More intense shifts in the ice also forced us to move from place to place. Adjacent ice-floes compressed our own ice-floe and formed new ridges, hummocks and cracks. One of the cracks was within 40 meters of the aerologists’ house and cut off a section of the camp with two tents. Another crack running parallel to the first one cut off the ice-floe’s western section and ended near a large mound. We barely had time to remove our tents before the ice-floe partly disintegrated. One of its sections started drifting away, and a large patch of ice-free water formed where the crack had been.

We took off in our helicopter and saw that ice-free water around the ice-floe had expanded greatly. After reaching the runway 30 kilometers from our camp, we saw that the smooth ice surface, covered with a thin layer of snow, had turned into a long and narrow lake, with tiny ripples on the surface of the water. A tent, bleached white by the sun, stood all alone on a small islet.

It took a lot of time and effort to prepare a standby runway which was also rendered useless. This posed additional problems for us because we did not know where incoming aircraft could land. Therefore, we decided to construct a runway on the station’s ice-floe.

A powerful blizzard hit the camp on August 23, with wind gusts blowing at 20 meters per second. The wind tore the roof off a garage where there were two tractors. Dry snowflakes hit our eyes so hard that we were unable to open them. Visibility was down to 50–100 meters, and ambient air temperatures dropped to minus five degrees Celsius. Large snow-drifts formed at work sites and around the houses. At that time, Moscow was enduring a 30-degree heat wave.
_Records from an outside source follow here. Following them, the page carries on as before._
DFT results

At the HSEsol level, the (11-20) surface of Sr2ScBiO6 (R-3) (5.8 Å film) (remark: doubtful: it includes the strain energy of another functional's geometry) shows a surface energy γ of 1.12 J/m2.
According to r²SCAN, a neutral He interstitial in TiMn2 (Fd-3m) (24-atom cell) (remark: doubtful) has a maximum host-atom displacement of 0.242 Å.
At the HISS level, a Ge atom occupying an In lattice site (site 1 of 2) in CsInBr3 (R-3) (1/6 substitution) (remark: doubtful) shows a calculated maximum gap around the Fermi energy of 0.757 eV and a total magnetization of the cell of 1 μB.
At the EAM (force field) level, the (010) surface of Pd3Au4 (Immm) (3.9 Å film) shows a surface energy γ of 1.30 J/m2.
According to r²SCAN, Zr3Fe2Ir (P4/mmm) has a cell parameter a of 3.219 Å, a c-axis length of 9.796 Å, a ρ of 9.446 g cm⁻³, an average nearest-neighbor distance ⟨dNN⟩ of 2.771 Å and a minimum interatomic distance of 2.741 Å.
According to r2SCAN+rVV10, an Au atom occupying an Al lattice site in L21 NbRu2Al (1/8 substitution) has a DOS near EF (about ±0.4 eV) of 0.350 states/eV per atom.
According to PBEsol, a neutral Ga vacancy (site 4 of 4) in Ga2AlP2As (Pmm2) (24-atom cell, from the pure elements) has a defect formation energy of 4.38 eV.
At the SCAN+rVV10 level, PdSeI2(100) surface (P-1) (film 12.3 angstroms in thickness) (remark: doubtful: it includes the strain energy of another functional's geometry) shows a surface energy γ of 0.44 J/m2.
According to PBEsol, Fe2Co2Ni(100) surface (I4mm) (film 7.4 angstroms in thickness) has a work function of 4.37 eV.
At the PBEsol+SOC level, TlFeBr3 (Pnma) shows a magnetization M of 0.80 μ_B/atom.
According to LDA, VCl2I (Cmcm) has a mean atomic volume of 25.0 Å³ per atom.
According to PET-OMAD-S (machine-learned potential), Cd2HgSeTe2 (Cm) has a bulk modulus B0 of 43 GPa.
According to r2SCAN+rVV10, neutral interstitial H in Fr2CuF6 (Fm-3m) (simulation box of 36 atoms) has a spin polarisation in the vicinity of the Fermi level of 70.09 %, a total magnetization of the cell of 3.487 μB and a maximum spin magnetic moment on a single atom of 0.693 μB.
At the PET-OMat-S (machine-learned potential) level, a neutral Pd-on-Bi antisite in CaPd3Bi (Imma) (30-atom cell, from the pure elements) shows a defect formation energy of 0.47 eV.
At the PBEsol level, Au substituting for Si in Bi2Si3O9 (P63/m) (1 in 6) shows a total magnetization of the cell of 0.999 μB and a maximum spin magnetic moment on a single atom of 0.254 μB.
According to r²SCAN, HT-TiPtGe(001) surface (Pnma) (film 11.2 angstroms in thickness) has an average nearest-neighbor distance ⟨dNN⟩ of 2.535 Å, a geometric slab thickness excluding atomic radii of 9.971 Å and a minimum interatomic distance of 2.430 Å.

The polar summer was over, and autumn would soon set in. Sub-zero temperatures bit harder and harder every day. Snow began to cover the puddles of meltwater, and new ice started forming on patches of ice-free water. Seagulls and ducks no longer called on us. A snow bunting that sometimes visited us in summer also flew away. Ringed seals surfaced less often in patches of ice-free water

By that time, the station’s ice-floe had traveled almost 1,000 kilometers along an intricate route. It crossed the 87th Parallel and drifted 500 kilometers due north. The station was located in a circumpolar region where ocean depths reach almost 4,000 meters.